Review: Magic City is a thrilling retelling of an ugly period in the history of Tulsa, and by extension, most of the USA. The story is told through fictional characters and does not attempt to recreate history so much as to recreate the mindsets of the populations that allowed such a tragedy to occur. And while it is easy and comfortable to imagine that the events in this story, which occurred in 1921, could not happen at the close of this century, the characters in this novel have a disturbing familiarity. We see the attitudes they hold in news stories about police brutality. We see them in the militant antiestablishment movements. If we are honest, we see them in ourselves, and that's when change can begin. That's what makes this book important as well as entertaining reading.

Rating: 5 stars
Summary: Great Historical Fiction
Review: Magic City was a thought provoking, yet enjoyable read.

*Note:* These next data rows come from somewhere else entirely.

Calculated properties

- Cu2NiAl(1 1 0) surface in P4/mmm, tetragonal, spin-unpolarized: DFT (r2SCAN) WF 4.60 eV
- Pt3In3Ge4(3 2 1) surface in Im-3m, cubic: DFT (r2SCAN) WF 4.27 eV
- A15 Zr3Au(3 1 0) surface: DFT (r2SCAN) WF 3.61 eV
- TaAlSi in Fdd2, (010) surface: DFT (r2SCAN) WF 3.90 eV
- B20 CoSi(2 1 0) surface, spin-unpolarized: DFT (r2SCAN) WF 4.89 eV [lab value: CoSi (P213): work function 4.87 eV (polycrystal)]
- Sc2ZrTaOs4(1 1 2) surface in P4/mmm, tetragonal: DFT (r2SCAN) WF 4.37 eV
- LaCuSb2 in P4/nmm, (102) surface: r2SCAN+rVV10 WF 3.86 eV
- Zr5Si3C(10-10) surface in P63/mcm, hexagonal: DFT (r2SCAN) WF 4.36 eV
Computed values

Calculations on the aqueous cleavage of the Si-N bond of Si(OH)-NH at a corner of the cage Si4(NH)6, whose other corners bear H (a cluster model of silicon nitride) by HF with H3O⁺ (3 further explicit waters, etchant at 1 mol/L, its parts already together, direct path with no adduct) with PBE0-D3(BJ)/SMD//B3LYP-D4 (remark: this method missed its lab check) yield a Gibbs energy of the reactant complex relative to the separated reactants (25 °C) of -36.6 kJ/mol, a Gibbs energy of the transition state relative to the separated reactants (Si-F forms and Si-N breaks, 25 °C) of -13.7 kJ/mol and a Gibbs energy of the product complex relative to the separated reactants (25 °C) of -152.1 kJ/mol.
With LC-ωPBE-D3(BJ)/SMD//B3LYP-D4, we obtain for HO₂⁻-mediated Si–H bond oxidation of the Si model cluster Si(SiH₃)(OH)₂–H in water (3 further explicit waters, etchant at 1 mol/L, multistep oxidation) (remark: this method missed its lab check) a Gibbs energy of the reactant complex relative to the separated reactants (25 °C) of -14.7 kJ/mol, a Gibbs energy of the first transition state relative to the separated reactants (Si-O forms, 25 °C) of 21.9 kJ/mol, a Gibbs energy of the intermediate relative to the separated reactants (adduct, 25 °C) of 6.1 kJ/mol, a Gibbs energy of the second transition state relative to the separated reactants (H-O forms, Si-H breaks, O-O breaks and H transfer, 25 °C) of 71.2 kJ/mol and a Gibbs energy of the product complex relative to the separated reactants (25 °C) of -458.6 kJ/mol.
With ωB97M-V/C-PCM//B3LYP-D4, we obtain for the wet-etch reaction in which aqueous F⁻ breaks the Si-Si bond of silicon modeled as a SiH₂F-SiH₃ cluster (3 further explicit waters, etchant at 1 mol/L, associative path) (remark: this method missed its lab check) a Gibbs energy of the reactant complex relative to the separated reactants (25 °C) of 30.1 kJ/mol, a Gibbs energy of the first intermediate relative to the separated reactants (adduct, 25 °C) of -6.6 kJ/mol, a Gibbs energy of the second transition state relative to the separated reactants (Si-Si breaks, 25 °C) of 47.4 kJ/mol, a Gibbs energy of the second intermediate relative to the separated reactants (with the bond broken and a new group on the center, 25 °C) of 39.3 kJ/mol, a Gibbs energy of the third intermediate relative to the separated reactants (with the bond broken and a new group on the center, 25 °C) of 34.2 kJ/mol and a Gibbs energy of the fourth transition state relative to the separated reactants (2 H transfers, 25 °C) of 41.1 kJ/mol.
With PBE0-D3(BJ)/SMD//B3LYP-D4, we obtain for Si–O bond cleavage in Si(OSiH₃)₂F-OSiH₃ (a cluster model of SiO₂) by H₂PO₄⁻ in aqueous solution (3 further explicit waters, etchant at 1 mol/L, associative path) (remark: this method missed its lab check) a Gibbs energy of the reactant complex relative to the separated reactants (25 °C) of 34.8 kJ/mol, a Gibbs energy of the intermediate relative to the separated reactants (adduct, 25 °C) of 22.2 kJ/mol, a Gibbs energy of the second transition state relative to the separated reactants (Si-O breaks and H transfer, 25 °C) of 40.9 kJ/mol and a Gibbs energy of the product complex relative to the separated reactants (25 °C) of 19.3 kJ/mol.
Calculations on aqueous-phase Si–H bond breaking induced by OH⁻ in the Si(GeH₃)₂(OH)–H cluster representing SiGe (3 further explicit waters, etchant at 1 mol/L, associative path) with ωB97M-V/SMD//B3LYP-D4 (remark: this method missed its lab check) yield a Gibbs energy of the reactant complex relative to the separated reactants (25 °C) of -14.8 kJ/mol, a Gibbs energy of the first transition state relative to the separated reactants (Si-O forms and 2 H transfers, 25 °C) of 42.3 kJ/mol, a Gibbs energy of the first intermediate relative to the separated reactants (adduct, 25 °C) of 2.8 kJ/mol, a Gibbs energy of the second transition state relative to the separated reactants (Si-H breaks, 25 °C) of 43.1 kJ/mol, a Gibbs energy of the second intermediate relative to the separated reactants (with the bond broken and a new group on the center, 25 °C) of 25.5 kJ/mol and a Gibbs energy of the product complex relative to the separated reactants (25 °C) of -84.5 kJ/mol.
Calculations on the aqueous-phase reaction of H2O with Ge(GeH₃)₂(OH)-GeH₃ (Ge cluster model) that breaks the Ge-Ge bond (3 further explicit waters, in pure water, direct path with no adduct) with ωB97M-V/C-PCM//B3LYP-D4 (remark: this method missed its lab check) yield a Gibbs energy of the reactant complex relative to the separated reactants (25 °C) of 18.3 kJ/mol, a Gibbs energy of the intermediate relative to the separated reactants (with the bond broken and a new group on the center, 25 °C) of 138.6 kJ/mol and a Gibbs energy of the product complex relative to the separated reactants (25 °C) of 22.5 kJ/mol.
Calculations on Ge–Ge bond oxidation in GeH(GeH₃)F-GeH₃ (a germanium cluster model) by H₂O₂ in aqueous solution (3 further explicit waters, etchant at 1 mol/L, multistep oxidation) with PBE0-D3(BJ)/SMD//B3LYP-D4 (remark: this method missed its lab check) yield a Gibbs energy of the reactant complex relative to the separated reactants (25 °C) of 24.6 kJ/mol, a Gibbs energy of the intermediate relative to the separated reactants (adduct, 25 °C) of 69.8 kJ/mol, a Gibbs energy of the second transition state relative to the separated reactants (2 Ge-O bonds form, Ge-Ge breaks and O-O breaks, 25 °C) of 120.4 kJ/mol and a Gibbs energy of the product complex relative to the separated reactants (25 °C) of -336.3 kJ/mol.
Calculations on the oxidation of the germanium model compound GeH₂(GeH₃)–GeH₃ at its Ge–Ge bond with AcOOH in water (3 further explicit waters, etchant at 1 mol/L, one-step oxidation) with LC-ωPBE-D3(BJ)/SMD//B3LYP-D4 (remark: this method missed its lab check) yield a Gibbs energy of the reactant complex relative to the separated reactants (25 °C) of 18.9 kJ/mol, a Gibbs energy of the transition state relative to the separated reactants (2 Ge-O bonds form, Ge-Ge breaks and O-O breaks, 25 °C) of 183.4 kJ/mol and a Gibbs energy of the product complex relative to the separated reactants (25 °C) of -330.7 kJ/mol.
With r2SCAN-D4/SMD//B3LYP-D4, we obtain for the splitting of SiF₃-OGe(OH)₃ (model cluster for the oxide of SiGe) at its Si–O bond with HF₂⁻ as the etchant in aqueous medium (3 further explicit waters, etchant at 1 mol/L, associative path) (remark: this method missed its lab check) a Gibbs energy of the reactant complex relative to the separated reactants (25 °C) of -3.7 kJ/mol, a Gibbs energy of the first intermediate relative to the separated reactants (adduct, 25 °C) of -41.8 kJ/mol, a Gibbs energy of the second transition state relative to the separated reactants (Si-F forms and 4 H transfers, 25 °C) of -15.6 kJ/mol, a Gibbs energy of the second intermediate relative to the separated reactants (adduct, 25 °C) of -56.1 kJ/mol, a Gibbs energy of the third transition state relative to the separated reactants (Si-O breaks, 25 °C) of -35.0 kJ/mol and a Gibbs energy of the product complex relative to the separated reactants (25 °C) of -60.0 kJ/mol.
Calculations on Ga–Sb oxidation by Br₂(aq) in GaSb modeled as the GaCl₂(H₂O)-SbH₂ cluster (3 further explicit waters, etchant at 1 mol/L, multistep oxidation) with ωB97M-V/SMD//B3LYP-D4 (remark: this method missed its lab check; includes the metal's uptake of water; the metal may hold too few waters) yield a Gibbs energy of the reactant complex relative to the separated reactants (25 °C) of 25.3 kJ/mol, a Gibbs energy of the first intermediate relative to the separated reactants (with the bond whole and no new group other than water on the metal after the oxidant has split, 25 °C) of -144.4 kJ/mol, a Gibbs energy of the second intermediate relative to the separated reactants (with the bond whole and no new group other than water on the metal after the oxidant has split, 25 °C) of -178.5 kJ/mol, a Gibbs energy of the third transition state relative to the separated reactants (Ga-Sb breaks, 25 °C) of -175.3 kJ/mol and a Gibbs energy of the product complex relative to the separated reactants (25 °C) of -245.7 kJ/mol.
With ωB97M-V/SMD//B3LYP-D4, we obtain for the aqueous cleavage of the Ga-O bond of Ga(OH)2(H2O)-OZn(OH)(H2O)2 (a cluster model of an oxide of In, Ga, Zn or Sn, such as IGZO or ITO) by water (3 further explicit waters, in pure water, hydrolysis) (remark: this method missed its lab check; includes the metal's uptake of water; the metal may hold too few waters; forms with a further bridge, which can be much lower, were left out) a Gibbs energy of the reactant complex relative to the separated reactants (25 °C) of -3.5 kJ/mol, a Gibbs energy of the transition state relative to the separated reactants (Ga-O breaks, 25 °C) of 42.6 kJ/mol and a Gibbs energy of the product complex relative to the separated reactants (25 °C) of 1.6 kJ/mol.
With ωB97M-V/SMD//B3LYP-D4, we obtain for the aqueous cleavage of the Si-O bond of Si-OH at a corner of the cube Si8O12, whose other corners bear H (a cluster model of SiO2) by HF with H3O⁺ (3 further explicit waters, etchant at 1 mol/L, its parts already together, associative path) (remark: this method missed its lab check) a Gibbs energy of the reactant complex relative to the separated reactants (25 °C) of 26.0 kJ/mol, a Gibbs energy of the first transition state relative to the separated reactants (Si-F forms and 2 H transfers, 25 °C) of 71.4 kJ/mol, a Gibbs energy of the first intermediate relative to the separated reactants (adduct, 25 °C) of 38.5 kJ/mol, a Gibbs energy of the second intermediate relative to the separated reactants (adduct, 25 °C) of 20.4 kJ/mol, a Gibbs energy of the third transition state relative to the separated reactants (Si-O breaks, 25 °C) of 54.1 kJ/mol and a Gibbs energy of the product complex relative to the separated reactants (25 °C) of 9.5 kJ/mol.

The main characters, Joe Samuels, black, and Mary Keane, white, reared in two different environments with different values, yet had many similiarities. They both had domineering fathers and they both yearned to leave their clutches. They both had jobs that were totally against their fathers' wishes and they were both lonely in their own ways. After their initial meeting in an elevator sent Joe running for his life, Mary did all she could to prove him innocent of a blameless crime. The fact that this novel was conjured from actual events evoked many emotions and made it even more endearing.